## PROBLEM TO WORK ON
From the answer on line intersections in a geodataframe, list all the numbered steps that come under "Here's how I did it", keeping their order and wording.

## STUDY TEXT
++++++++++++++++++++
There you go! now we have the points.


DEPRECATED answer from 2020:

Here's how I did it

  1. slice the first feature
  2. make a unary_union of the rest of the feature
  3. do line intersections using shapely
  4. you'll get one point of intersection.
  5. now repeat for the second, third, fourth, and so on.

here's the example.

  • suppose a geodataframe (gdf) of 6 lines like this GeoJSON

  • then, apply this code to the gdf. This is returning the geometry of the intersections

# the points of intersections will be appended here
points=[]
for i in gdf.id:
    print(i)
    # check overlap
    feature = gdf[gdf['id']==i]['geometry'][i]
    overlap_feature = gdf[gdf['id']!=i]['geometry'].unary_union
    intersects = feature.intersection(overlap_feature)
    points.append(intersects)
points
  • now, make a GeoDataFrame out of the points

intersections = gpd.GeoDataFrame(
    {"id": [n for n,i in enumerate(points)]},
    crs={'init':'epsg:4326'},
    geometry=points
)
  • here's the plot of the result

import matplotlib.pyplot as plt
fig,ax = plt.subplots()
intersections.plot(color="r", ax=ax,zorder=2)
gdf.plot(ax=ax,zorder=1)

enter image description here

the intersections data frame has Point and MultiPoint geometries. But there's a problem here... the points are intersecting. here's how to delete the overlapping points

from shapely.geometry import Point

# convert the multipoints into points 
intersections['ispoint'] = intersections['geometry'].apply(lambda x: isinstance(x, Point)) #backup
is_point = intersections[intersections.ispoint] #check if it's point
was_multipoint = intersections[~intersections.ispoint].explode().reset_index() # converting the multipoint into points 

# now appending both data frames.
now_point = is_point.append(was_multipoint)
now_point.reset_index(inplace=True)
now_point = now_point[['id','geometry']]
now_point['id'] = now_point.index
# ok, now_point contains all intersections, but the points are still overlapping each other

# delete overlapping points
intersections2 = now_point.copy()
points=[]
n= 0
for i in intersections2.id:
    # check overlap
    feature = intersections2[intersections2['id']==i]['geometry'][i]
    overlap_feature = intersections2[intersections2['id']!=i]['geometry'].unary_union

    # IF the point is intersecting with other points, delete the point!
    if feature.intersects(overlap_feature):
        intersections2.drop(i, inplace=True)
    print(n, feature.intersects(overlap_feature))
    n+=1
intersections2

the result is the same, but the intersection points won't overlap each other. here's the plot, and there are 6 row of dataframe, I checked.

edit: note, using `unary_union` means that if we have a large dataset, this may be RAM consuming.

enter image description here
++++++++++++++++++++
## RECORDS
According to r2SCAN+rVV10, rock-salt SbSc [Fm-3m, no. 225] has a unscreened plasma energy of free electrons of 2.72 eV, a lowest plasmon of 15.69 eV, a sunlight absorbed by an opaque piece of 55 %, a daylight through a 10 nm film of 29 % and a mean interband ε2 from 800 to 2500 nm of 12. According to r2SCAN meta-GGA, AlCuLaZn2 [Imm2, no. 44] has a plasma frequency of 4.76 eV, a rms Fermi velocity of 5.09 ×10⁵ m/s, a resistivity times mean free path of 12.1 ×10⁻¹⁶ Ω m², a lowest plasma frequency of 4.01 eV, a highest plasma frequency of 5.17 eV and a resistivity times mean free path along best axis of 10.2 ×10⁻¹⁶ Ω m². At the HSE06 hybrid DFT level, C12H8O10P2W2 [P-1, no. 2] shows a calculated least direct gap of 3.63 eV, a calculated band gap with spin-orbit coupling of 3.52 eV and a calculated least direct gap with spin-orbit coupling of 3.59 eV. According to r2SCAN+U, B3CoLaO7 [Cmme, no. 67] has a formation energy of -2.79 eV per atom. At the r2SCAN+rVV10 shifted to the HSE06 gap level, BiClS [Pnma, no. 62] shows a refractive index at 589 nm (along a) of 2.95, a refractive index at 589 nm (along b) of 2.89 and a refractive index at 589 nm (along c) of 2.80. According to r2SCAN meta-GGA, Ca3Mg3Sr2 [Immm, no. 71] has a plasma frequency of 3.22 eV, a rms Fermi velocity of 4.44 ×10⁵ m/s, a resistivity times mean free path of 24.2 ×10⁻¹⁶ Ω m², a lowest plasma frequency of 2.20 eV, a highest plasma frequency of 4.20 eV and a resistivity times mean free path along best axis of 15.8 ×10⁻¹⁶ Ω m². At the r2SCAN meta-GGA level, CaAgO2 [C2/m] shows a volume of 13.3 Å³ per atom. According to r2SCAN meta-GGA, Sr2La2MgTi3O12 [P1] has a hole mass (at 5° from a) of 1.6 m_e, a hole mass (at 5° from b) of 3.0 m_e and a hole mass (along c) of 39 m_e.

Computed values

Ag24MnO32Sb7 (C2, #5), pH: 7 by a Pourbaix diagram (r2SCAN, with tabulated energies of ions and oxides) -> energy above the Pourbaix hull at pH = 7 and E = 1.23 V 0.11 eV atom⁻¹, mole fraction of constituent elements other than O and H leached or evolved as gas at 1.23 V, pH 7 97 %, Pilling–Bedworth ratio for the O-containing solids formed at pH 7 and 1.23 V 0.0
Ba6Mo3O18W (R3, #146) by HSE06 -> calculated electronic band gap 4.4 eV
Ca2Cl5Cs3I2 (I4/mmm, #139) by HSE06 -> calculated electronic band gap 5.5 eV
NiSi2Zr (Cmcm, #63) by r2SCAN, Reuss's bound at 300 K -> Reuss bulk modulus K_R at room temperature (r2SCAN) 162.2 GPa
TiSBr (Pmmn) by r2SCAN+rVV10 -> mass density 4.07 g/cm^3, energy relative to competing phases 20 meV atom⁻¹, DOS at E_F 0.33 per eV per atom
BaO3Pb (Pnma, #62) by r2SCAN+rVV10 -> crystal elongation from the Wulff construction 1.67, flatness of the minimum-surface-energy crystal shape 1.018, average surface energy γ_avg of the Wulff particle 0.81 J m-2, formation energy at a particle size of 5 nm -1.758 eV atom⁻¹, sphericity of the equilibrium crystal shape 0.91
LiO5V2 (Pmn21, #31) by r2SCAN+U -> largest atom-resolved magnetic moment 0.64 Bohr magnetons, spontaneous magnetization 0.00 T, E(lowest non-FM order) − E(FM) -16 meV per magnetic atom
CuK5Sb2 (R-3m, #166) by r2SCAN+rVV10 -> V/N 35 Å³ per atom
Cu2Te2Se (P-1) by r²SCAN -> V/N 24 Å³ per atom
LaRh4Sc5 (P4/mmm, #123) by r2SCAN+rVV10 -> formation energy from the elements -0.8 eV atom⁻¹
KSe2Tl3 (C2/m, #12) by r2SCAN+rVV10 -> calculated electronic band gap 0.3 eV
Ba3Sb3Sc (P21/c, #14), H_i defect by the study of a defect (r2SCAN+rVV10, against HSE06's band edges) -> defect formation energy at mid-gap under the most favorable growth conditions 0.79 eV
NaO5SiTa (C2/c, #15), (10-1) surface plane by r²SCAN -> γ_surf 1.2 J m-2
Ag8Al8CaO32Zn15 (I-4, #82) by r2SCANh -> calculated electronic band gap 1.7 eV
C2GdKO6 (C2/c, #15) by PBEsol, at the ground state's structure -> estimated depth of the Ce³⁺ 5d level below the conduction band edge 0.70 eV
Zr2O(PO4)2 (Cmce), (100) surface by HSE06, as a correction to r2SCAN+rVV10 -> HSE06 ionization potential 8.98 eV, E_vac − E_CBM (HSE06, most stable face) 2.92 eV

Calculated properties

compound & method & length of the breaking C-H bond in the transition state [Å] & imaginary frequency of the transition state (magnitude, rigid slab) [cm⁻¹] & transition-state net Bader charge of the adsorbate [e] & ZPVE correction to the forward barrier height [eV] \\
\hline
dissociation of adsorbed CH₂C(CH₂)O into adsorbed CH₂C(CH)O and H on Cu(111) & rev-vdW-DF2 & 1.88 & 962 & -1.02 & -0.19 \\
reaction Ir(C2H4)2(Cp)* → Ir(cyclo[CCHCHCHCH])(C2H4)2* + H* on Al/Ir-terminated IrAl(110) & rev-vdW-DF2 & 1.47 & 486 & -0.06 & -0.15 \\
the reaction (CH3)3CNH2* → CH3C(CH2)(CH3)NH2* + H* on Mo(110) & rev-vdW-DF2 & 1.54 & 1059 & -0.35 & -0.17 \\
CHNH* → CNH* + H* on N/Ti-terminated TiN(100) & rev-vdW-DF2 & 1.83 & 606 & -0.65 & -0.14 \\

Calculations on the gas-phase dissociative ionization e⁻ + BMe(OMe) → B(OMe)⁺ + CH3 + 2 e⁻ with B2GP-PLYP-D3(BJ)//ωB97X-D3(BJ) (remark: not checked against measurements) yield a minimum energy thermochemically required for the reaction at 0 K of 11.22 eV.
++++++++++++++++++++
## RESULT OF THE EXERCISE
1. slice the first feature
2. make a unary_union of the rest of the feature
3. do line intersections using shapely
4. you'll get one point of intersection.
5. now repeat for the second, third, fourth, and so on.